#### TRY IT:
From the line with "Task: estimate the PET-OMat-S" to the line with "A: The cell volume per atom is 21.2 Å^3/atom.", retype every line exactly, including those two, and leave out the rest of the data below.

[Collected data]

=== Begin Enclosure ===

Q: What does HSE06 + Boltzmann transport with a constant relaxation time give for SrIn3 in P6_3/mmc (geometry optimized at the r²SCAN level) (remark: the same calculation in r2SCAN missed its lab check on Hall coefficients for a constant mean free path)?
A: The weak-field ordinary Hall coefficient at 295 K with the magnetic field along the a axis is 0.525 ×10⁻¹⁰ m³/C, the 295 K low-field ordinary Hall coefficient (B along c, electrons negative, holes positive) is 6.16 ×10⁻¹⁰ m³/C and the directional mean of the ordinary Hall coefficient for ω_cτ ≪ 1 at 295 K (R_H < 0 for electrons) is 2.40 ×10⁻¹⁰ m³/C.

Q: What does r2SCAN + spin-orbit coupling + Boltzmann transport with a constant mean free path give for Pt5AgP in P4/mmm (geometry optimized at the r²SCAN level) (remark: the same calculation in r2SCAN missed its lab check; the lattice has imaginary phonons at 295 K in one or more functionals; the mean Hall coefficient's sign depends on the scattering that is assumed)?
A: The weak-field ordinary Hall coefficient at 295 K with the magnetic field along the a axis is 0.028 ×10⁻¹⁰ m³/C, the 295 K low-field ordinary Hall coefficient (B along c, electrons negative, holes positive) is 0.357 ×10⁻¹⁰ m³/C and the directional mean of the ordinary Hall coefficient for ω_cτ ≪ 1 at 295 K (R_H < 0 for electrons) is 0.138 ×10⁻¹⁰ m³/C.

Task: estimate the r2SCAN + spin-orbit coupling + Boltzmann transport with a constant relaxation time result for LuAgSi in P-62m (geometry optimized at the r²SCAN level) (remark: the same calculation in r2SCAN missed its lab check on Hall coefficients for a constant mean free path; so anisotropic that a polycrystal's value can lie far from the mean).
Answer: weak-field ordinary Hall coefficient at 295 K with the magnetic field along the a axis -46.8 ×10⁻¹⁰ m³/C, 295 K low-field ordinary Hall coefficient (B along c, electrons negative, holes positive) 59.0 ×10⁻¹⁰ m³/C and directional mean of the ordinary Hall coefficient for ω_cτ ≪ 1 at 295 K (R_H < 0 for electrons) -11.5 ×10⁻¹⁰ m³/C

Task: estimate the r2SCAN + Boltzmann transport with a constant mean free path result for A15 trimolybdenum silicide in Pm-3n (geometry optimized at the r²SCAN level) (remark: this method missed its lab check; the mean Hall coefficient's sign depends on the scattering that is assumed; the bands' parts of the mean Hall coefficient nearly cancel, so unequal scattering could change even its sign).
Answer: normal Hall coefficient at 295 K (low field, negative for n-type conduction) -0.616 ×10⁻¹⁰ m³/C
Calculated properties

At the r2SCAN level, Ba2 Si6 Sr1 (R-3) shows a compression modulus of 56 GPa.

According to PBEsol, RbAgHfF6 (P312) has a compression modulus of 21 GPa.

According to PBEsol, Cu2 Li1 Si1 (Fm-3m) (external pressure of 10 GPa) has a compression modulus of 163 GPa.

At the PBEsol level, cubic perovskite magnesium metastannate shows a compression modulus of 167 GPa.

At the PET-OMat-S (machine-learned potential) level, Ga2BP3 (P3m1) shows a compression modulus of 94 GPa.

At the PBEsol level, Cd3 S5 Se1 Zn3 (P3m1) shows a compression modulus of 66 GPa.

According to PBEsol, ordered PbSnSeTe0.5S0.5 (Cm) has a compression modulus of 53 GPa.

According to PBEsol, CsLiCdTeSe (C2221) has a compression modulus of 22 GPa.

According to PET-MAD-S 1.6 (machine-learned potential), ordered Hg0.75Cd0.25Se0.5Te0.5 (R3m) has a compression modulus of 42 GPa.

At the PET-OMAD-S (machine-learned potential) level, Cl4 Hg1 In2 Pb1 (C2/m) shows a compression modulus of 20 GPa.

At the MACE-MPA-0 (machine-learned potential) level, Ta4AuC2S (P-6m2) (remark: doubtful: it relaxed to a cell whose proportions differ from the given one's by over 8%) shows a compression modulus of 189 GPa.

According to MACE-MPA-0 (machine-learned potential), In1 Ni1 Ru1 Sc1 (F-43m) has a compression modulus of 139 GPa.

According to PBEsol, Hf4Si2CN (P-3m1) has a compression modulus of 182 GPa.

At the PET-MAD-S 1.6 (machine-learned potential) level, ZrNb2C2 (Immm) shows a compression modulus of 187 GPa.

According to PBEsol, Ag1 Au1 Cu4 (F-43m) has a compression modulus of 154 GPa.

According to PET-OMAD-S (machine-learned potential), AlInGaAsP2 (C2221) has a compression modulus of 70 GPa.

First-principles data

PBEsol predicts that KUCuS3 (Cmcm) (+1% uniaxial strain along [001]) has a volume of 23 Å³ per atom. When unstrained KUCuS3 (Cmcm) is measured, the volume is 23.66 Å³/atom (293 K, diffraction).
WC gives Cs2AgAuSe2 (P-6m2) a shear modulus (Hill average) of 17.12 GPa, a Young's modulus (Hill average) of 44.02 GPa, an elastic constant C11 of 75.56 GPa, an elastic constant C12 of 42.00 GPa, an elastic constant C13 of 14.21 GPa and an elastic constant C33 of 42.09 GPa.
DFT results

Q: What does r²SCAN give for Al2Se3S2 (Cm) (+1% uniaxial strain along [010])?
A: The cell volume per atom is 23.9 Å^3/atom.

Task: estimate the PBEsol result for hexagonal NbCr6Ge6 (P6/mmm).
Answer: cell volume per atom 13.4 Å^3/atom

Task: estimate the HSE06+D3 result for monoclinic C2H6Hg2O6Te2 (C2/c) (at 6 gigapascals).
Answer: cell volume per atom 10.4 Å^3/atom

Q: What does HSE06 give for rhombohedral Mg5Hg2Se3Te4 (R3m)?
A: The cell volume per atom is 31.0 Å^3/atom.

Q: What does HSE06 give for monoclinic Ta6O (C2/m)?
A: The cell volume per atom is 16.4 Å^3/atom.

Task: estimate the PBEsol result for orthorhombic BaSrGa6AlIn (Imm2) (biaxial ε∥ = -1%, (010) plane).
Answer: cell volume per atom 22.4 Å^3/atom

Task: estimate the PET-OMat-S (machine-learned potential) result for cubic Ta3VC4 (Pm-3m) (uniaxial strain ∥ [001]: -0.8%).
Answer: cell volume per atom 10.7 Å^3/atom

Q: What does r²SCAN give for monoclinic Ba2Sr4N3H3 (C2/m) (biaxial ε∥ = +1.5%, (010) plane)?
A: The cell volume per atom is 21.2 Å^3/atom.

Task: estimate the PET-OMAD-S (machine-learned potential) result for orthorhombic Ta5Nb4 (Fmmm) (uniaxial strain ∥ [010]: -0.75%).
Answer: cell volume per atom 17.6 Å^3/atom

Q: What does HISS+SOC give for trigonal PdNi2InSb (P3m1) (biaxial ε∥ = +2%, (0001) plane)?
A: The cell volume per atom is 16.5 Å^3/atom.

Q: What does PET-OMat-S (machine-learned potential) give for tetragonal ZrRu8 (I4/mmm)?
A: The cell volume per atom is 14.7 Å^3/atom.

Q: What does PBEsol give for cubic Sr2ScAgO6 (Fm-3m)?
A: The cell volume per atom is 12.7 Å^3/atom.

DFT results

LaAlCN2O2 in P3m1, no. 156 / r²SCAN / lowest optical-branch frequency at the BZ center (negative for an imaginary mode): -200.2 cm⁻¹ / average ε_∞: 4.247 / isotropically averaged refractive index n(λ → ∞): 2.061 / extraordinary minus ordinary refractive index: 0.396
NaCl-type HfC, (111) in-plane biaxial strain of +3%, no out-of-plane cell relaxation / GGA-PBEsol / lowest optical-branch frequency at the BZ center (negative for an imaginary mode): 383.3 cm⁻¹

=== End Enclosure ===

#### OUTPUT OF THE TASK:
Task: estimate the PET-OMat-S (machine-learned potential) result for cubic Ta3VC4 (Pm-3m) (uniaxial strain ∥ [001]: -0.8%).
Answer: cell volume per atom 10.7 Å^3/atom

Q: What does r²SCAN give for monoclinic Ba2Sr4N3H3 (C2/m) (biaxial ε∥ = +1.5%, (010) plane)?
A: The cell volume per atom is 21.2 Å^3/atom.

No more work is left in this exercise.